My specific problems in mathematics classes were varied. Part of it was not being presented with practical applications. Most of it was not doing the home work, which severely penalized my grades and crippled my overall retention. Although I did well on tests, I wasn't learning. Having a literal nervous breakdown during my analytic geometry finals didn't help anything. All that said, I LOVE mathematics. I love its purity, its elegance, its logic, and its lack of ambiguity.

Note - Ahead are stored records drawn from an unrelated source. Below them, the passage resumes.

Simulation summary

compound; symmetry; theory; result
NiMn3Y2Ge4; C222; PBEsol; "D_calc 7.189 g/cc; mean nearest-neighbour distance 2.498 Å; lattice parameter a 5.545 Å; b-axis lattice constant 10.39 Å; cell parameter along the c axis 5.547 Å; average distance d_avg from Mn to the 4 nearest atoms 2.365 Å"
GaV4Si; P4/mmm; r2SCAN; "D_calc 6.295 g/cc; mean nearest-neighbour distance 2.566 Å; lattice parameter a 3.124 Å; cell parameter along the c axis 8.152 Å; average distance from the Si site to its 10 nearest neighbors 2.589 Å"
Cd3ZnSSeTe2; Cm; HSE06; "D_calc 5.417 g/cc; mean nearest-neighbour distance 2.544 Å; lattice parameter a 8.713 Å; b-axis lattice constant 8.798 Å; cell parameter along the c axis 7.524 Å; β angle of the conventional unit cell 125.2 deg"
Ru3IrGeSi3; R3; r2SCAN; "D_calc 10.04 g/cc; mean nearest-neighbour distance 2.398 Å; lattice parameter a 6.697 Å; cell parameter along the c axis 8.338 Å; average distance from the Ru site to its 13 nearest neighbors 2.725 Å"
NbScCa2O6; Fm-3m; HSE06; "D_calc 4.091 g/cc; mean nearest-neighbour distance 2.137 Å; lattice parameter a 7.989 Å; average distance from the Ca site to its 12 nearest neighbors 2.825 Å"
PdHfGe; F-43m; r2SCAN; "D_calc 10.51 g/cc; mean nearest-neighbour distance 2.637 Å; lattice parameter a 6.091 Å; average distance from the Hf site to its 4 nearest neighbors 2.637 Å"
NiIr3; P-6m2; r2SCAN; "D_calc 19.60 g/cc; mean nearest-neighbour distance 2.600 Å; lattice parameter a 2.707 Å; cell parameter along the c axis 8.483 Å; average distance from the Ir site to its 12 nearest neighbors 2.682 Å"
Al2InNiAu2Ti3; Amm2; r2SCAN; "D_calc 8.691 g/cc; mean nearest-neighbour distance 2.582 Å; lattice parameter a 3.171 Å; b-axis lattice constant 12.69 Å; cell parameter along the c axis 7.264 Å; average distance from the Au site to its 11 nearest neighbors 2.841 Å"
LaSbO4; I4_1/a; r2SCAN; "D_calc 6.251 g/cc; mean nearest-neighbour distance 1.992 Å; lattice parameter a 5.426 Å; cell parameter along the c axis 11.72 Å; average distance from the Sb site to its 4 nearest neighbors 1.892 Å"
Hg2Cd4Se4TeS; Cm; r2SCAN; "D_calc 6.234 g/cc; mean nearest-neighbour distance 2.641 Å; lattice parameter a 16.13 Å; b-axis lattice constant 4.376 Å; cell parameter along the c axis 10.39 Å; β angle of the conventional unit cell 105.6 deg"
SiGe; P-6m2; r2SCAN; "D_calc 3.925 g/cc; mean nearest-neighbour distance 2.380 Å; lattice parameter a 3.906 Å; cell parameter along the c axis 6.450 Å; shortest Si nearest-neighbor distance 2.364 Å"
CoFe5Te6; R-3; r2SCAN; "D_calc 7.574 g/cc; mean nearest-neighbour distance 2.630 Å; lattice parameter a 7.344 Å; cell parameter along the c axis 15.54 Å; average distance d_avg from Co to the 8 nearest atoms 2.729 Å; average distance d_avg from Fe to the 8 nearest atoms 2.725 Å"
TaNb2Co2Mo; Cmmm; r2SCAN; "D_calc 10.81 g/cc; mean nearest-neighbour distance 2.569 Å; lattice parameter a 3.456 Å; b-axis lattice constant 4.286 Å; cell parameter along the c axis 12.04 Å; average distance from the Co site to its 8 nearest neighbors 2.645 Å"
SnCdAuCuTe4; I-4; r2SCAN; "D_calc 6.567 g/cc; mean nearest-neighbour distance 2.658 Å; lattice parameter a 6.358 Å; cell parameter along the c axis 12.54 Å; average distance from the Sn site to its 4 nearest neighbors 2.813 Å"
Y2LaO4I; P4/mmm; r2SCAN; "D_calc 5.491 g/cc; mean nearest-neighbour distance 2.418 Å; lattice parameter a 4.023 Å; cell parameter along the c axis 9.483 Å; average distance from the Y site to its 4 nearest neighbors 2.187 Å"
Cd5Pt; P-62m; r2SCAN; "D_calc 10.87 g/cc; mean nearest-neighbour distance 2.951 Å; lattice parameter a 5.281 Å; cell parameter along the c axis 4.788 Å; average distance from the Cd site to its 12 nearest neighbors 3.015 Å"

DFT results

ringwoodite (Mg$_2$SiO$_4$), (100)-oriented surface
functional: r2SCAN
IP: 7.74 eV

LiGaGeO4 [P4122]
functional: r2SCAN+rVV10
volume per atom: 9.4 Å^3/atom
experiment: LiGaGeO4 (R-3): volume = 12.41 Å³/atom (diffraction)

C center in AlN
functional: VASP (PBE+U)
defect level above the VBM: 1.645 eV
log10 of the hole-capture rate coefficient: -10.1 cm³/s
PL emission energy: 3.39 eV
electron radiative capture coefficient: 0.358 10⁻¹³ cm³/s

Ba$_6$SrO$_2$(O$_2$)$_5$ [#8]
functional: HSE06
calculated E$_g$ (direct): 3.63 eV

PtBiSb [#198]
functional: r2SCAN+rVV10
total magnetic moment per atom: 0.00 μB per atom

WCr$_3$B$_4$ [#44]
functional: r2SCAN
density: 8.95 g/cm³
formation energy with respect to competing phases: 10 meV per atom
E$_{coh}$ per atom: 5.80 eV atom⁻¹
density of states at the Fermi level: 0.43 per eV per atom

ThAu$_2$(0001) [#191]
functional: r2SCAN
E$_{surf}$: 1.17 J m-2

RbBiRh$_2$O$_6$ [#148]
functional: r2SCAN
volume per atom: 17.5 Å^3/atom

Ti$_2$RuPd [#225]
functional: r2SCAN+rVV10
total magnetic moment per atom: 0.00 μB per atom

Ba$_2$Ca(O$_2$)$_3$ [#14]
functional: r2SCAN+rVV10
density: 4.96 g/cm³
formation energy with respect to competing phases: 49 meV per atom
E$_{coh}$ per atom: 4.78 eV atom⁻¹

Ru$_2$P(210) [#62]
functional: learned potential, on a structure that it relaxed and DFT didn't
MLIP adsorption energy E$_{ads}$ of H at the MLIP-relaxed geometry: -0.68 eV
MLIP adsorption energy of CH$_3$ (MLIP-relaxed structure): 0.16 eV
adsorption energy difference E$_{ads}$(H) − E$_{ads}$(CH$_3$) from MLIP relaxations: -0.84 eV

Pb$_2$Sn(PO$_4$)$_2$ [#15]
functional: vdW-DF3-opt2
volume per atom: 13.8 Å^3/atom

KSnCl$_3$ [#62]
functional: HSE06
calculated band gap: 3.93 eV

Ni$_2$Cu$_5$Zn$_4$ [#139]
functional: r2SCAN
density: 8.86 g/cm³
formation energy with respect to competing phases: 20 meV per atom
E$_{coh}$ per atom: 3.27 eV atom⁻¹
density of states at the Fermi level: 0.33 per eV per atom

Pd on Pd(100), at 350 K and 0.003 ML/s
functional: PBE
adatom diffusion barrier on a flat terrace: 0.730 eV
step-descent barrier: 0.856 eV

A15 V$_3$Pt [#223]
functional: PBE
E$_f$: -0.43 eV atom⁻¹

Pd5GaP [P4/mmm], (112) surface
functional: r2SCAN
E$_{surf}$: 1.41 J m-2

BaPtGe [P213]
functional: PBE
E$_f$: -0.91 eV atom⁻¹

Ti$_2$In$_2$N [#164]
functional: r2SCAN+rVV10
volume per atom: 16.2 Å^3/atom

LaIr [#123]
functional: r2SCAN+rVV10
volume per atom: 22.6 Å^3/atom

BaLaAl$_6$ [#129]
functional: r2SCAN
E$_f$: -0.34 eV atom⁻¹

rock-salt ThN [Fm-3m], (210) surface
functional: r2SCAN+rVV10
E$_{surf}$: 1.87 J m-2

MgRh$_3$H$_4$(111) [#221], alternative slab cut
functional: r2SCAN+rVV10
E$_{surf}$: 1.41 J m-2

LuAgTe$_2$ [#113]
functional: HSE06
calculated E$_g$ (direct): 1.45 eV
According to vdW-DF-C09, ordered Mo0.75W0.25O3 [Cm] (remark: doubtful: it includes the strain energy of another functional's geometry) has a mixing enthalpy with respect to P21/m MoO3 and P21/m WO3 of 1.391 meV per atom.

Simulation summary

DFT (PBEsol) run on intermetallic Zr4CrZn3 [P4/mmm, #123] finished: elastic constant C33 = 145.9 GPa, elastic constant C44 = 50.23 GPa, Poisson's ratio (Hill average) = 0.341, longitudinal speed of sound in a polycrystal = 4.982 km/s, transverse speed of sound in a polycrystal = 2.446 km/s, elastic Debye temperature = 315.0 K
DFT (PBEsol) run on intermetallic VNi3 [P6_3/mmc, #194] finished: elastic constant C33 = 438.9 GPa, elastic constant C44 = 75.64 GPa, Poisson's ratio (Hill average) = 0.308, longitudinal speed of sound in a polycrystal = 6.630 km/s, transverse speed of sound in a polycrystal = 3.494 km/s, elastic Debye temperature = 526.6 K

Calculated properties

| Compound | Space group | Theory | Remark | top zone-centre optical mode [1/cm] |
|---|---|---|---|---|
| ordered Rb1.5Li0.5AgBi | Pm | PBEsol | without LO-TO splitting | 205 |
According to HSE06, KH2PO4 [P21/c, No. 14] has a calculated band gap of 7.31 eV. When KH2PO4 (I-42d) is measured, the band gap is 7.0 eV (298 K).
According to r2SCAN, Pd3Zn2 [P4/mmm, No. 123] has a states at the Fermi level of 0.28 per eV per atom.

Fast forward to today, I'm a clever and skilled programmer, graphics designer, and game developer, 26 years as a hobbyist, 10 as a professional, with no formal education in those fields. As I expand my skill set in game programming, I'm finding more and more that I don't possess enough basic mathematics ability to truly understand topics like kinematics, physics, artificial intelligence, and statistics, even if I almost blindly employ them everyday. The practical applications I craved as a child are squarely in my lap, and I'm so rusty now that I couldn't tell you the difference between a derivative and a determinant. I may know more about fractals and ray tracers than any of my friends, but I couldn't possibly explain them or think about them critically because I don't speak the language. I liken it to being able to play jazz, but not being able to read music or talk about music theory in a meaningful way. This needs to change, my lack of mathematics skills are holding me back.
So there you have it, in too many words or less. Thanks again to all the respondents, and to Slashdot for posting this topic.